These past months, Estonian media has been prolific about US presidential elections while almost forgetting we will elect our own this very year as the second term of Toomas Hendrik Ilves expires on October 11th.

While in the USA initial politicians set themselves up as early as late 2014, Estonia is within four months of elections without clarity about who’s running. Basically, all we had till today were speculations and the ones speculated about have preferred to keep mum. Now, Siim Kallas chose to be the first to break the silence.

At 67, Siim Kallas is a bona fide old timer in Estonian context, in politics ever since end of 1980ies. A prime minister in 2002–2003, he was a highest ranking Estonian in EU bureaucracy as vice president of the commission in 2004–2014.

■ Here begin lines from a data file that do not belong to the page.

| Crystal | Space group | System | Theory | Remark | Result |
|---|---|---|---|---|---|
| InAs (F-43m) with S replacing 3.12% of the As atoms (5.6×10²⁰ cm⁻³) | - | neutral dopant repeated periodically, cell clamped at the dopant-free r2SCAN+rVV10 lattice, SO coupling ignored | HSE06 on r2SCAN geometries | not checked against measurements | free-electron-to-donor ratio n/ND 1; computed bandgap of the undoped material 0.381 eV |
| S adsorbed on free-standing single-layer h-BN | - | - | dielectric-dependent range-separated hybrid r2SCAN | - | most stable charge state for EF at midgap 0.00 e; highest stable charge state 1 e; q_min (stable charge states) -1 e |
| the reaction Ta(NH3)Br5* → Ta(NH3)Br4* + Br* on N-terminated ε-TaN(10-11) | - | - | harmonic transition-state theory on rev-vdW-DF2 | this method missed its lab check on barriers; the saddle is mainly another motion than the bond's breaking | log10 k_fwd (s⁻¹) at 200 °C 11.5; log10 k_fwd (s⁻¹) at 300 °C 11.6; log10 k_fwd (s⁻¹) at 400 °C 11.6; log₁₀(k_−1/s⁻¹), reverse step, per site with θ = 1 for each reacting adsorbate, T = 300 °C -18.7 |
| wurtzite AlN | P63mc | Ta_Al, neutral defect with 2 unpaired electrons, concentration 1 × 10²⁰ cm⁻³ | PBEsol (partly with r2SCAN force constants) + T-matrix and Boltzmann transport | the same calculation in r2SCAN missed its lab check; leaves out scattering by the defect's spin or reorientation | ⟨τph-def⁻¹⟩ at 2 THz (mass difference only) 8.6 ns⁻¹; ⟨τph-def⁻¹⟩ at 3 THz (mass difference only) 170 ns⁻¹; ⟨τph-def⁻¹⟩ at 4 THz (mass difference only) 430 ns⁻¹; ⟨τph-def⁻¹⟩ at 6 THz (mass difference only) 73 ns⁻¹; ⟨τph-def⁻¹⟩ at 8 THz (mass difference only) 65 ns⁻¹; ⟨τph-def⁻¹⟩ at 12 THz (mass difference only) 72 ns⁻¹ |
| low-density a-InGaZnO4 model with ρ = 5.24 g·cm⁻³ | - | O atom (of a hydroxyl; neighbours Zn at 2.04 Å (which has 4 O), Zn at 2.18 Å (5 O), In at 2.24 Å (5 O); H at 0.968 Å; 0.97 Å from the defect) at interstitial H (charge -1; as a hydroxyl; nearest metals Zn at 2.5 Å, In at 2.7 Å, Zn at 2.7 Å, Ga at 3.0 Å and Zn at 3.2 Å) | LAK on r2SCAN geometries | such values missed their lab check; a learned potential made the glass; metals trap two of the electrons, and in HSE06 such forms are almost never as stable as charge +1; includes a lasting rearrangement of the glass | ¹⁷O NMR quadrupolar coupling parameter C_Q -6.92 MHz; electric field gradient asymmetry parameter 0.29 |
| wurtzite GaN | P63mc | As on N's site, charge 0, atom: Ga with 3 N at 1.94 Å and 1 As at 2.25 Å, 2.3 Å from the defect | r²SCAN | - | ground-state Bader charge of Ga 1.41 e; Δq_Bader(Ga) relative to the pristine bulk -0.20 e |
| amorphous TiO2 surface with an OH density of 4.1 nm⁻² | - | MoF6 adsorbed, cell footprint 1.46 nm² | transition-state theory on ωB97M-V//r2SCAN+rVV10 | not checked against measurements; one patch of a glass that a learned potential made | Arrhenius activation energy for molecular desorption (250 °C) 0.84 eV; log10 of the molecular desorption rate constant in s⁻¹ at 150 °C 8.1; log10 of the molecular desorption rate constant in s⁻¹ at 250 °C 10.0; log10 of the molecular desorption rate constant in s⁻¹ at 350 °C 11.3; log10 of the molecular desorption rate constant in s⁻¹ at 450 °C 12.2 |
| AlH3(NMe3) adsorbed on bare Cu(111) | - | not dissociated, surface concentration 1.14E14 cm-2 | r2SCAN+rVV10 | at best metastable, as a reacted form is lower in r2SCAN+rVV10 | adsorbate charge state from Bader charge analysis (net charge, electron gain negative) 0.37 e; Φ(with adsorbate) − Φ(without adsorbate) -1.93 eV |
| amorphous In-Ga-Zn oxide (In:Ga:Zn = 2:2:1) | - | Zn atom (bonded to 4 O; 2.50 Å from the defect) at interstitial H (charge -1; as a hydroxyl; nearest metals Zn at 2.5 Å, In at 2.7 Å, Zn at 2.7 Å, In at 3.0 Å and Ga at 3.1 Å) | r²SCAN | such values missed their lab check; a learned potential made the glass; metals trap two of the electrons, and in HSE06 such forms are almost never as stable as charge +1 | ⁶⁷Zn NQCC (C_Q) -13.1 MHz; electric field gradient asymmetry parameter 0.75 |
| B2 RuAl | Pm-3m | r2SCAN structure | r2SCAN with spin–orbit coupling | - | product of bulk resistivity and electron mean free path, ρ₀λ, for constant mean free path 5.71 ×10⁻¹⁶ Ω m² |
| carbon-bridged OSG (SiCOH) with bridging CH2:O = 1:3 (model Si32C16O48H32) | - | one HCl molecule, at the bottleneck of one simulation cell, within a ring of 9 Si, 3 C and 6 O, centered 2.11 Å from the nearest atom of the unperturbed glass, shortest contact H···O 1.87 Å | PBE0-D3(BJ) on r2SCAN+rVV10 geometries | not checked against measurements; the glass is a bond-switching model; the top is approximate, as no saddle converged | permeation barrier (highest point on the lowest-barrier path through the glass, relative to the free gas) 0.63 eV; migration barrier from the lowest-energy site to the highest saddle point on the most favorable path through the glass 1.10 eV |
| amorphous Al2O3 surface with an OH density of 7.2 nm⁻² | - | reaction C6H5S* + H2 → PhSH + H* at a full inhibitor layer of benzenethiol (bound by PhSH + OH* → C6H5S* + H2O; 2.7 per nm²), 1.11 nm² slab cell, gas phase at 10 Pa | transition-state theory on ωB97M-V//r2SCAN+rVV10 | r2SCAN+rVV10 missed its lab check on layers' densities and losses; a higher saddle may lie on the way; one patch of a glass that a learned potential made; the reference surface relaxed to a lower form; the slab has a lower form | log10 of the rate constant of the reverse reaction in s⁻¹ at 250 °C 6.8; decadic logarithm of the reaction probability per incident molecule at 250 °C -16.7 |
| the aqueous oxidation of the Si-Si bond of Si(SiH3)F2-SiH3 (a cluster model of silicon) by H2SO5 | - | 3 further explicit waters, etchant at 1 mol/L, its parts already together, multistep oxidation | r2SCAN-D4/SMD//B3LYP-D4 | this method missed its lab check | Gibbs free energy of activation ΔG‡ at 25 °C for the greatest climb from the reactants or any previously reached minimum 52.9 kJ/mol; lg(k/s⁻¹) per bond from Eyring theory at 25 °C and c(preassociated etchant) = 1 mol/L 3.5 |
| transfer of one hydrogen atom from adsorbed Mo(OH)Cl4 to the Mo/N-terminated β-Mo2N(001) surface to leave adsorbed MoOCl4 | - | - | rev-vdW-DF2 | this method missed its lab check | activation energy (Ea) relative to the adsorbed reactant state 1.11 eV |
| In-Ga-Zn oxide (amorphous, 1:1:4 metal atomic ratio) | - | O atom (bonded to 1 In and 3 Zn; 3.00 Å from the defect) at an O vacancy holding one H (charge -1; as H on metal; the missing O was bonded to 1 In, 1 Ga and 2 Zn; nearest metals Zn at 1.6 Å, In at 1.6 Å, Zn at 2.1 Å, Zn at 2.4 Å and Ga at 2.9 Å) | r²SCAN | such values missed their lab check; a learned potential made the glass; it may ionize in a larger cell; metals trap two of the electrons, and in HSE06 such forms are almost never as stable as charge +1 | ¹⁷O NMR quadrupolar coupling parameter C_Q -0.99 MHz; electric field gradient asymmetry parameter 0.21 |
| orthorhombic HfRhSi | Pnma | geometry optimized at the r²SCAN level, axis convention b < a < c | HSE06 | - | ballistic conductance per unit area across the (001) plane 0.460 ×10¹⁵ S/m²; ballistic conductance per unit area across the (100) plane 0.387 ×10¹⁵ S/m²; ballistic conductance per unit area across the (010) plane 0.457 ×10¹⁵ S/m²; ballistic conductance per unit area across the (110) plane 0.437 ×10¹⁵ S/m²; ballistic conductance per unit area across the (101) plane 0.441 ×10¹⁵ S/m²; ballistic conductance per unit area across the (011) plane 0.474 ×10¹⁵ S/m² |
| gas-phase dissociative ionization e⁻ + TiMeF2 → TiMeF + F⁺ + 2 e⁻ | - | - | ωB97M-V//ωB97X-D3(BJ) | not checked against measurements | Eth (thermochemical, 0 K) 23.83 eV |
| atomic Cl adsorbed on Mo(110) precovered with 5.3 O per nm² | - | 1.12 nm² cell | rev-vdW-DF2 | - | sum of net atomic Bader charges over the adsorbate -0.55 e; change in surface work function after adsorption 0.05 eV; highest harmonic wavenumber of the adsorbate 242 cm-1 |
| amorphous Si3N4 surface with 4.3 NH2 nm⁻² and 4.3 NH nm⁻² | - | tetraisopropoxohafnium adsorbed on a full inhibitor layer of acetylacetone (enol) (bound by Hacac + NH2* → C5H7O2* + NH3; 3.4 per nm²), 1.16 nm² slab cell, gas phase at 10 Pa | transition-state theory on rev-vdW-DF2//r2SCAN+rVV10 | not checked against measurements; crowded by its periodic images; one patch of a glass that a learned potential made; the slab has a lower form; with estimated vibrations | lg θeq for molecular adsorption at 250 °C, with no reactions considered -7.8 |
| amorphous SiO2 surface with an OH density of 4.1 nm⁻² | - | reaction CHO2* + H2O → HCOOH + OH* at a full inhibitor layer of HCOOH (bound by HCOOH + OH* → CHO2* + H2O; 4.1 per nm²), 1.45 nm² slab cell, gas phase at 10 Pa | transition-state theory on HSE06-D3(BJ)//r2SCAN+rVV10 | r2SCAN+rVV10 missed its lab check on layers' densities and losses; one patch of a glass that a learned potential made; the loss may only thin the layer; the reference surface relaxed to a lower form; the slab has a lower form | log₁₀ of the net reaction rate per surface site (s⁻¹) at 150 °C, side reactions ignored 0.9; log₁₀ of the net reaction rate per surface site (s⁻¹) at 250 °C, side reactions ignored 0.7; log₁₀ of the net reaction rate per surface site (s⁻¹) at 350 °C, side reactions ignored 0.6; log₁₀ of the net reaction rate per surface site (s⁻¹) at 450 °C, side reactions ignored 0.6 |
| cubic diamond (C) | - | Zr_i, minimum-energy geometry along the jump path | PBEsol | depends on the cell's size; the same calculation in r2SCAN missed its lab check | P_min (q = 0), lowest principal value of the elastic dipole tensor Pij (P > 0 for expansion) 48.9 eV; second-largest principal component of the elastic dipole tensor for charge state 0 (positive if the defect expands the lattice) 61.6 eV; maximum eigenvalue of the elastic dipole tensor Pij for q = 0 (positive = expansive) 117.7 eV |
| 3-layer stack of MoSi2N4 in AbBcBbA CaAbAaC AcCbCcA stacking | - | site order: bottom to top, uppercase = anion | LDA | not checked against measurements | van der Waals gap between the facing atomic planes of layers 1 and 2 from the bottom 3.000 Å; van der Waals gap between the facing atomic planes of layers 2 and 3 from the bottom 2.855 Å |
| defect complex of an oxygen vacancy and an added nitrogen atom near the a-Al2O3/a-InGaZnO4 heterointerface | - | z = 2.5 Å into amorphous InGaZnO4, with z = 0 at interface 2 | HISS | one site in one model; a nearby site is lower; a lower state of another sort isn't counted; includes a wider rearrangement of the stack; not checked against measurements | binding energy of N relative to a free N atom (positive if bound), charge state +1 before and after binding 5.39 eV |
| gas-phase reaction HfCl4 + Si(OH)(OSiH3)3 → Hf(OH)Cl3 + SiCl(OSiH3)3 | - | second reactant: a molecular model of a lone silanol; surface modeled: silica | ωB97X-D3(BJ) | - | length of the new hafnium–oxygen bond in the first reaction product 1.89 Å; Hf–O Mayer bond order in the first product (new bond) 1.14; q_Hf (Hirshfeld, product 1) 0.72 e; Si–Cl internuclear separation for the new bond in the second-listed product 2.06 Å; Mayer bond order (MBO) of the newly formed Si–Cl bond in the second product 1.12; partial atomic charge (Hirshfeld) of the reaction-center Si in product 2 0.57 e |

A post he never held yet is being President of Estonia. Now, having announced his candidacy, the chances are not small and by the very decision he shows his own confidence.

Doubtless, he could manage the job but beholding the ceremonial nature of the institution in Estonia the job is perhaps not for him, in view of his abilities. As opined by several figures in Estonian elite, he’d be better as a prime minister – especially so with Estonia assuming the rotating EU presidency in 2018.

Perhaps, the very institution of the President should undergo broader discussions as the elections draw nigh, including if the head of state ought to be elected by the people of the Riigikogu.

At one end of the spectrum there is the presidential model like in the USA, with parliamentarian countries like Estonia and Germany at the other end where the President as institution is extremely weak. Currently in EU the German model dominates with chancellor i.e. prime minister carrying the leading role and vital issues solved on government head level.

Just one reason why in eyes of Estonian political powers the powerless Presidential institution is se devalued that four months before elections none even hastens to present a candidate.